I live five hours from Manhattan, New York, if Connecticut traffic cooperates, so I find myself in the city from time to time. Many times, I arrange schedules to meet someone who has not been to Manhattan before. Witnessing the wide-eyed amazement from a New York first-timer never gets old, but seeing the same basic tourist places can get redundant for a repeat visitor like myself.

One common tourist destination is among the most somber grounds in America—the former plot of land where the World Trade Center stood. This is one place I never get tired of visiting. No matter how many times one stares into the pools erected in place of the buildings’ former foundations, it is hard to remove emotion. This is a place where hell came to earth.

Yet, while reflecting on the horrors of war and terrorism, there is a small beacon of hope in the basic footprint of the former Twin Towers. Just to the east of the World Trade Center is a small church called St. Paul’s. History indicates that a sycamore tree on the church’s lawn shielded the building from falling debris the day its neighbor was attacked in 2001. Therefore, it became an important place in the days that followed: It became a triage unit for bodies pulled from the rubble, a place for firefighters and police officers to catch naps during long shifts, and a place where mourners could pray and grieve.

This church is the oldest public building still in continuous use in Manhattan as well as the city’s lone remaining Colonial church. Its long history—which includes George Washington worshiping there on his first day as president—prepared it for this day. Because a church that gathers to worship, to anticipate the kingdom of God and seek to participate in it, knows how to practice the reality of heaven in the midst of hell.

The book of Isaiah ends in the last ten or so chapters with a call to the post-exilic Israelites to repent and change their ways. This invocation is especially seen by the prophet as a call to communal justice. Israel cannot properly be the people of God if they are not cultivating justice in their communities for the poor, oppressed, and victimized.

After making this point, the language of the text shifts to a vision of the new Zion and an invitation to be saved into the new heaven and new earth. We are given vivid pictures of the possibilities of the realities of God’s final redemption and salvation. Some of the language sounds like this:

We, the worshiping people of God, know that peace is coming. We know that God yearns to comfort us.

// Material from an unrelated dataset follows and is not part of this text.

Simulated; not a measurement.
{"material": "amorphous Al₀.₇Si₀.₃O₁.₆₅ on monolayer WS₂", "family": "amorphous insulators on monolayer channels", "design": {"channel": "WS2", "host": "Al", "guest": "Si", "share": 0.3, "nitrogen": 0}, "what": "one cell of amorphous Al₀.₇Si₀.₃O₁.₆₅", "formula": "Al32O76Si14", "method": "Quenched from the melt with the learned potential PET-MAD, which also gave the vibrations, and relaxed with its cell in r²SCAN (our DFT code). The gap with vibrations is from one snapshot, so its difference from the gap at rest is noisy. A gap is at Γ. It passes over one filled level for every 20 anions, and up to as many empty ones that are spread over fewer than ten atoms. The optical permittivity is from r²SCAN in VASP.", "check_against_measurements": {"summary": "This method failed its check, against 20 barriers for holes by photoemission on MoS₂ and WS₂ of one or more layers. A change of insulator was 1.31 eV off (root mean square), where 0.5 was allowed and predicting no change gives 1.28. The values were 1.0 eV off, and the worst, one each of TiO₂ and ZnO, 2.5 eV. Three changes of channel on silica were 0.95 eV off, against 0.57. Six conduction edges by internal photoemission were from 0.4 eV too low to 1.4 eV too high. These figures are from before hydrogen was tethered to the anions in the melt. The channel's gap, which the barrier for electrons subtracts, is unchecked, as are the density, the permittivity and the bonds.", "properties": {}}, "caveats": ["By our own rule, a cell is partly crystallised if its cations' strongest Bragg peak is over half a perfect crystal's. Glassy ones have 0.15 to 0.4 of it, and some lie between.", "The hybrid's gaps of these glasses can miss those of real films by about 2 eV either way. Silica's is 9.9 eV against a measured 8.9 (Afanas'ev and Stesmans, 2000)."], "quench_ps": 14.4, "partly_crystallised": false, "gap_ev": {"r2scan": 4.65, "hse06": 5.739, "dielectric_dependent_pbe0": 8.289, "dielectric_dependent_pbe0_with_vibrations": 8.028}, "cations": {"Al": {"anions_around": 4.312, "median_bond_angstrom": 1.788}, "Si": {"anions_around": 4.0, "median_bond_angstrom": 1.625}}, "largest_force_left_ev_angstrom": 0.027, "structure_from_learned_potential": {"lattice_angstrom": [[11.777, 0.0, 0.0], [0.0, 11.777, 0.0], [0.0, 0.0, 11.777]], "sites_fractional": [["O", 0.5596, 0.1096, 0.7119], ["O", 0.4341, 0.3279, 0.369], ["O", 0.5707, 0.5195, 0.8172], ["O", 0.7755, 0.3866, 0.8951], ["O", 0.9317, 0.3422, 0.7579], ["O", 0.5632, 0.3239, 0.6799], ["O", 0.8548, 0.8641, 0.1868], ["Si", 0.0437, 0.5979, 0.0389], ["O", 0.0153, 0.1894, 0.5609], ["O", 0.9816, 0.0786, 0.7633], ["O", 0.7938, 0.6053, 0.2168], ["O", 0.4684, 0.8951, 0.8819], ["O", 0.4695, 0.7261, 0.7022], ["O", 0.1731, 0.9997, 0.6084], ["Al", 0.0009, 0.8365, 0.1628], ["O", 0.6778, 0.8036, 0.7914], ["Al", 0.8731, 0.5297, 0.3132], ["Al", 0.5058, 0.8956, 0.2565], ["O", 0.151, 0.5587, 0.9671], ["Si", 0.1309, 0.2749, 0.0164], ["O", 0.8626, 0.1639, 0.9367], ["Si", 0.5684, 0.7451, 0.076], ["Si", 0.4956, 0.5366, 0.9268], ["Al", 0.9095, 0.277, 0.626], ["Al", 0.8002, 0.5267, 0.9327], ["O", 0.7902, 0.2006, 0.6883], ["Al", 0.4914, 0.0704, 0.5815], ["O", 0.0477, 0.3161, 0.12], ["O", 0.8416, 0.3651, 0.531], ["Al", 0.8148, 0.26, 0.8283], ["Al", 0.272, 0.0272, 0.4957], ["Al", 0.0338, 0.056, 0.6329], ["O", 0.0937, 0.9474, 0.1369], ["O", 0.4291, 0.5145, 0.6295], ["Si", 0.0852, 0.6353, 0.2955], ["Si", 0.7353, 0.4443, 0.5142], ["Al", 0.9712, 0.0563, 0.906], ["O", 0.0992, 0.9497, 0.9139], ["O", 0.7479, 0.9971, 0.361], ["O", 0.8092, 0.7879, 0.4329], ["Si", 0.6423, 0.0818, 0.368], ["O", 0.2145, 0.6448, 0.3391], ["Al", 0.0192, 0.4398, 0.836], ["O", 0.506, 0.5498, 0.3676], ["Si", 0.7971, 0.7417, 0.7684], ["O", 0.6928, 0.2725, 0.0874], ["Al", 0.2502, 0.6454, 0.9036], ["O", 0.0979, 0.3354, 0.9003], ["O", 0.9476, 0.5216, 0.9668], ["O", 0.4788, 0.8488, 0.1115], ["Al", 0.7024, 0.0941, 0.6378], ["Al", 0.7305, 0.2982, 0.23], ["O", 0.2281, 0.8816, 0.4427], ["Al", 0.7792, 0.1504, 0.0631], ["Al", 0.5416, 0.6896, 0.3351], ["O", 0.3038, 0.7536, 0.9801], ["O", 0.0639, 0.571, 0.1706], ["O", 0.3741, 0.1413, 0.5358], ["O", 0.2619, 0.631, 0.7335], ["Al", 0.2914, 0.752, 0.3977], ["O", 0.9135, 0.8064, 0.794], ["O", 0.3549, 0.7083, 0.5334], ["Al", 0.7822, 0.9037, 0.0573], ["Al", 0.7333, 0.6745, 0.5122], ["O", 0.3582, 0.5207, 0.908], ["O", 0.0086, 0.7366, 0.0355], ["O", 0.6673, 0.2033, 0.3176], ["O", 0.2647, 0.3006, 0.034], ["Al", 0.5609, 0.4696, 0.6786], ["Al", 0.6492, 0.3577, 0.9757], ["O", 0.2113, 0.3327, 0.488], ["O", 0.8074, 0.7337, 0.6278], ["O", 0.417, 0.262, 0.8399], ["O", 0.982, 0.9303, 0.5525], ["O", 0.8643, 0.1937, 0.1814], ["Si", 0.5365, 0.4167, 0.3615], ["O", 0.7951, 0.62, 0.8255], ["O", 0.6856, 0.511, 0.0286], ["Al", 0.6714, 0.5438, 0.1714], ["O", 0.5029, 0.4123, 0.9975], ["Si", 0.5373, 0.2348, 0.7797], ["O", 0.4223, 0.7892, 0.3323], ["O", 0.6895, 0.7875, 0.0378], ["Si", 0.1569, 0.0026, 0.0304], ["O", 0.0019, 0.5609, 0.3735], ["O", 0.6265, 0.3817, 0.4614], ["O", 0.6828, 0.5294, 0.6112], ["Si", 0.96, 0.2847, 0.2211], ["O", 0.6289, 0.8107, 0.2798], ["Al", 0.3654, 0.355, 0.9439], ["O", 0.5913, 0.7245, 0.4858], ["O", 0.1203, 0.7345, 0.835], ["Al", 0.3738, 0.8807, 0.9913], ["O", 0.0216, 0.2564, 0.3348], ["Al", 0.3269, 0.256, 0.4437], ["O", 0.2176, 0.1328, 0.4036], ["O", 0.9029, 0.9322, 0.9722], ["O", 0.6262, 0.4174, 0.2467], ["O", 0.5572, 0.6446, 0.1728], ["O", 0.522, 0.6743, 0.9575], ["O", 0.1026, 0.134, 0.0049], ["O", 0.1089, 0.7325, 0.6032], ["O", 0.638, 0.2386, 0.8742], ["Al", 0.8449, 0.8696, 0.5573], ["Al", 0.5404, 0.7845, 0.828], ["Al", 0.4832, 0.7949, 0.5611], ["Al", 0.1185, 0.8675, 0.5475], ["O", 0.0552, 0.5431, 0.7346], ["Al", 0.7685, 0.861, 0.3095], ["O", 0.7609, 0.9656, 0.6233], ["O", 0.042, 0.7643, 0.2817], ["Si", 0.3725, 0.6329, 0.6501], ["O", 0.4413, 0.9339, 0.5601], ["O", 0.2916, 0.9954, 0.034], ["O", 0.5244, 0.0251, 0.3192], ["Si", 0.118, 0.6615, 0.718], ["Al", 0.0108, 0.8248, 0.9035], ["O", 0.7094, 0.0261, 0.0803], ["O", 0.8607, 0.3861, 0.254], ["Al", 0.1105, 0.235, 0.446], ["O", 0.7765, 0.5507, 0.4318], ["O", 0.6178, 0.1043, 0.5078]]}, "structure_after_r2scan": {"lattice_angstrom": [[11.756, -0.168, 0.3], [-0.168, 11.473, -0.229], [0.3, -0.229, 12.131]], "sites_fractional": [["O", 0.5516, 0.1249, 0.7028], ["O", 0.4353, 0.3273, 0.3642], ["O", 0.5433, 0.5893, 0.8128], ["O", 0.7695, 0.3566, 0.8867], ["O", 0.9494, 0.3468, 0.7555], ["O", 0.5769, 0.3527, 0.7245], ["O", 0.8581, 0.8649, 0.187], ["Si", 0.0354, 0.5905, 0.0333], ["O", 0.0128, 0.196, 0.5615], ["O", 0.9819, 0.0977, 0.7744], ["O", 0.8064, 0.5998, 0.2119], ["O", 0.4741, 0.8517, 0.8912], ["O", 0.4723, 0.7461, 0.6778], ["O", 0.1739, 0.012, 0.6147], ["Al", 0.003, 0.8333, 0.1584], ["O", 0.6903, 0.7889, 0.7934], ["Al", 0.8741, 0.5302, 0.311], ["Al", 0.5132, 0.9003, 0.2634], ["O", 0.1342, 0.5468, 0.944], ["Si", 0.1266, 0.2735, 0.0195], ["O", 0.8657, 0.1556, 0.9442], ["Si", 0.5674, 0.7371, 0.0907], ["Si", 0.4787, 0.5446, 0.9272], ["Al", 0.9087, 0.2928, 0.6251], ["Al", 0.7971, 0.5048, 0.9191], ["O", 0.7976, 0.2015, 0.6923], ["Al", 0.4874, 0.0932, 0.5747], ["O", 0.0497, 0.312, 0.1294], ["O", 0.8337, 0.375, 0.5405], ["Al", 0.8565, 0.2424, 0.8264], ["Al", 0.2795, 0.0304, 0.5021], ["Al", 0.0353, 0.0714, 0.6418], ["O", 0.0971, 0.9443, 0.1234], ["O", 0.4336, 0.518, 0.6267], ["Si", 0.0917, 0.6352, 0.2791], ["Si", 0.73, 0.4516, 0.5142], ["Al", 0.9782, 0.0523, 0.911], ["O", 0.1008, 0.947, 0.9054], ["O", 0.7584, 0.0106, 0.3636], ["O", 0.8128, 0.7983, 0.4348], ["Si", 0.6498, 0.0909, 0.3741], ["O", 0.2195, 0.6476, 0.3213], ["Al", 0.0378, 0.4444, 0.8415], ["O", 0.5081, 0.5536, 0.378], ["Si", 0.8051, 0.7212, 0.7619], ["O", 0.6901, 0.2674, 0.0897], ["Al", 0.2433, 0.6458, 0.9006], ["O", 0.0834, 0.3242, 0.9092], ["O", 0.9368, 0.5133, 0.9662], ["O", 0.4799, 0.847, 0.1252], ["Al", 0.6984, 0.1019, 0.639], ["Al", 0.7317, 0.2985, 0.2262], ["O", 0.2252, 0.8798, 0.4501], ["Al", 0.775, 0.1426, 0.064], ["Al", 0.5508, 0.6928, 0.3394], ["O", 0.285, 0.7455, 0.9973], ["O", 0.076, 0.569, 0.1545], ["O", 0.372, 0.1643, 0.537], ["O", 0.2701, 0.64, 0.7308], ["Al", 0.2907, 0.7496, 0.3987], ["O", 0.9225, 0.7819, 0.7961], ["O", 0.3513, 0.7066, 0.5267], ["Al", 0.7838, 0.8923, 0.0627], ["Al", 0.7315, 0.6826, 0.512], ["O", 0.3448, 0.5166, 0.9018], ["O", 0.0042, 0.7309, 0.0326], ["O", 0.6706, 0.2135, 0.3232], ["O", 0.2597, 0.3052, 0.0295], ["Al", 0.5595, 0.4927, 0.689], ["Al", 0.6422, 0.3386, 0.9757], ["O", 0.2013, 0.3407, 0.468], ["O", 0.8162, 0.7329, 0.6236], ["O", 0.391, 0.2618, 0.8191], ["O", 0.982, 0.937, 0.569], ["O", 0.8592, 0.1875, 0.1774], ["Si", 0.5399, 0.4191, 0.3643], ["O", 0.794, 0.5914, 0.808], ["O", 0.6894, 0.4967, 0.0264], ["Al", 0.6815, 0.5418, 0.166], ["O", 0.4995, 0.4126, 0.9682], ["Si", 0.5248, 0.2404, 0.7898], ["O", 0.4304, 0.7948, 0.3472], ["O", 0.6911, 0.7709, 0.0425], ["Si", 0.1631, 0.9978, 0.0183], ["O", 0.0071, 0.5591, 0.3571], ["O", 0.6207, 0.3854, 0.4656], ["O", 0.6769, 0.5472, 0.6069], ["Si", 0.9582, 0.2735, 0.2264], ["O", 0.6365, 0.8205, 0.2838], ["Al", 0.3542, 0.3551, 0.9295], ["O", 0.5951, 0.7385, 0.4824], ["O", 0.1269, 0.7337, 0.8389], ["Al", 0.3774, 0.8642, 0.0003], ["O", 0.0151, 0.2321, 0.332], ["Al", 0.3213, 0.262, 0.4387], ["O", 0.2214, 0.1269, 0.4086], ["O", 0.9031, 0.9236, 0.9708], ["O", 0.6328, 0.4208, 0.2509], ["O", 0.57, 0.6428, 0.191], ["O", 0.4965, 0.6534, 0.0076], ["O", 0.1032, 0.1291, 0.0036], ["O", 0.1131, 0.738, 0.6136], ["O", 0.5923, 0.2163, 0.897], ["Al", 0.8439, 0.8757, 0.5622], ["Al", 0.5486, 0.7611, 0.8055], ["Al", 0.4753, 0.811, 0.5414], ["Al", 0.1185, 0.8735, 0.5588], ["O", 0.0669, 0.5391, 0.7316], ["Al", 0.7763, 0.8692, 0.3142], ["O", 0.7455, 0.9653, 0.6227], ["O", 0.0458, 0.7647, 0.2701], ["Si", 0.3771, 0.6404, 0.6401], ["O", 0.4254, 0.9534, 0.5487], ["O", 0.2979, 0.9915, 0.0181], ["O", 0.5304, 0.0317, 0.3315], ["Si", 0.1261, 0.6641, 0.7198], ["Al", 0.0091, 0.8168, 0.9048], ["O", 0.7065, 0.014, 0.0873], ["O", 0.8643, 0.3797, 0.2623], ["Al", 0.1061, 0.2285, 0.438], ["O", 0.7769, 0.5547, 0.4297], ["O", 0.624, 0.1165, 0.5106]]}, "run_times": ["r²SCAN and HSE06 on the channel in our DFT code, 2 runs (3 to 12 atoms): 22 to 28 s each on 16 vCPUs (AMD EPYC, Intel Xeon).", "melt, quench and vibrations of the glass with PET-MAD, 6 runs (122 atoms): 1,939 to 2,261 s each on 4 vCPUs (AMD EPYC, Intel Xeon).", "r²SCAN relaxation of the glass in our DFT code, 6 runs (122 atoms): 97 to 336 s each on 16 vCPUs (AMD EPYC, Intel Xeon).", "levels of the glass in our DFT code, once with HSE06 and twice with dielectric-dependent PBE0, 6 runs (122 atoms): 254 to 381 s each on 16 vCPUs (Intel Xeon).", "melt and quench of the film with PET-MAD, 16 runs (147 atoms): 2,359 to 2,968 s each on 4 vCPUs (AMD EPYC).", "relaxation of the sheet on the film with PET-MAD and D3, 16 runs (183 atoms): 228 to 1,044 s each on 4 vCPUs (AMD EPYC, Intel Xeon).", "r²SCAN+rVV10 relaxation of the stack in our DFT code, 16 runs (183 atoms): 60 to 140 s each on 16 vCPUs (AMD EPYC, Intel Xeon)."]}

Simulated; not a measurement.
{"formula": "Tl4Y3NpSe8", "space_group": "R-3m", "property": "electric field gradients and quadrupole couplings", "method": {"name": "r²SCAN+rVV10", "program": "dft", "known_error": "In our tests on 74 crystals, none a known magnet or with a U, 83 quadrupole couplings lay typically 10% from the measured ones, but small ones can be far off, and in four salts with nearly degenerate d orbitals Fe's Mössbauer splittings were mostly 1.6 to 3 times too large."}, "notes": ["The gradients are for atoms at rest. Vzz is the tensor's principal value of largest size. A site's number counts its element's sites in the structure's order.", "Spin–orbit coupling is left out, which can move the gradients at and beside Tl and Np. In our tests it moved some heavy elements' by next to nothing, and Bi's in Bi₂Se₃ by over half.", "We haven't compared a gradient at Tl1 and Tl2 with measurement, so the known error doesn't cover it.", "The gradients are those of the magnetic state, whose order, uneven filling of the orbitals or slight distortion can give a site a gradient or an asymmetry that the structure's symmetry forbids. Where it makes a site's atoms differ, the largest is given.", "The remaining notes are on the crystal's structure and ground state.", "A partly filled 5f shell has several states in r²SCAN, and a calculation can end in one that is up to 0.1 eV per atom above the lowest, with another gap and another ranking of the magnetic orders.", "The ground state's moments on neptunium are the spins alone, without the orbital moments that spin–orbit coupling brings. The real moments on neptunium, and their order, may be quite different, or they may vanish.", "r²SCAN puts the filled 5f levels of neptunium too high and the empty ones too low, so the real gap may be much wider than r²SCAN's.", "With spin–orbit coupling a gap in r²SCAN+rVV10 is usually too narrow, so it needn't be nearer the real one than the gap without.", "r²SCAN+rVV10 can choose the wrong magnetic order, or give one to a crystal that really has none."], "caution": "The crystal's structure or ground state is in some doubt; see the notes after the results.", "structure": {"cell": {"a": 8.348, "c": 23.018}, "sites": [["Tl", "3a", 0, 0, 0], ["Tl", "9e", 0.5, 0, 0], ["Y", "9d", 0.5, 0, 0.5], ["Np", "3b", 0, 0, 0.5], ["Se", "6c", 0, 0, 0.2353], ["Se", "18h", 0.1638, 0.8362, 0.0975]], "relaxed_in": "r²SCAN+rVV10", "starting_structure": "a calculated one from the Alexandria database"}, "values": {"sites": {"Tl1": {"Vzz_1e21_V_per_m2": -6.57, "asymmetry": 0.0}, "Tl2": {"Vzz_1e21_V_per_m2": -5.43, "asymmetry": 0.06}, "Y": {"Vzz_1e21_V_per_m2": 1.02, "asymmetry": 0.27}, "Np": {"Vzz_1e21_V_per_m2": null}, "Se1": {"Vzz_1e21_V_per_m2": 2.01, "asymmetry": 0.0, "Vzz_axis": "along c"}, "Se2": {"Vzz_1e21_V_per_m2": 3.31, "asymmetry": 0.76, "Vzz_axis": "at 53° to its shortest bond (to Y)"}}}, "ground_state": {"method": "r²SCAN+rVV10", "program": "dft", "energy_above_hull_meV_per_atom": 2, "magnetic_order": "ferromagnetic", "kind_of_order_is_decided_in_this_method": false}, "notes_on_the_results": {"notes": ["In 10²¹ V/m², Vzz comes out as +11.0 (asymmetry 0.00) at Np. That isn't given as a value, since the f shell may be partly filled, and this calculation can't be relied on for which of its orbitals are filled.", "By Löwdin's projections, Se1's p orbital along the axis of Vzz holds 1.55 electrons, and the two across it 1.59 each on average; Se2's p orbital along the axis of Vzz holds 1.53 electrons, and the two across it 1.57 each on average. These counts move charge from anions to cations, so they compare only between sites with like neighbours, and to about 0.03 electron. In our tests an imbalance of under 0.2 electron followed the gradient poorly.", "The remaining notes are on the crystal's structure and ground state.", "The magnetic order is undecided, since the lowest states are too close to rank with confidence.", "The magnetic order is in doubt, since the runs that ranked the orders may have filled the orbitals differently."]}, "run_times": {"this_property": ["r²SCAN+rVV10 single point with electric field gradients (16 atoms, 108 k-points, spin-polarised): 74 s on 16 vCPUs (Intel Xeon).", "r²SCAN+rVV10 single point (16 atoms, 108 k-points, spin-polarised): 67 s on 16 vCPUs (Intel Xeon).", "Together these used 38 vCPU-minutes."]}}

We know that our hearts will rejoice and our foes will be dealt with. But when hell appears on earth, not everyone can see this, let alone understand or trust it.

For this is what the Lord says: “I will extend peace to her like a river, and the wealth of nations like a flooding stream; you will nurse and be carried on her arm and dandled on her knees. As a mother comforts her child, so will I comfort you; and you will be comforted over Jerusalem.” When you see this, your heart will rejoice and you will flourish like grass; the hand of the Lord will be made known to his servants, but his fury will be shown to his foes (Isaiah 66:12–14).

We, the worshiping people of God, know that peace is coming. We know that God yearns to comfort us. We know that our hearts will rejoice and our foes will be dealt with. But when hell appears on earth, not everyone can see this, let alone understand or trust it. As such, in the worst of times—in the very face of hell—we must testify with our communal life that we are a people practicing justice out of our worship pointing to the coming kingdom of God.

I pray that violence never comes to your city in such a brutal manner. But hell shows its perceived power on this earth from time to time in the form of violence, death, fear, anxiety, abuse, loss, upheaval, poverty, hunger, and on and on. May our gathering in worship so shape us that we taste the glory of God’s heaven. And may that taste spur us toward justice and healing in the face of hell’s worst schemes.

The story of the St. Paul’s church doesn’t surprise me. It does not surprise me that a people who gather to worship on a regular basis were prepared to give away their space, resources, and energy to a grieving people. We may never have a September 11 in our neighborhood, but there will be trauma in people’s lives. Our communal worship should drive us in a way to go and share our foretaste of heaven as an antidote to their present, living hell.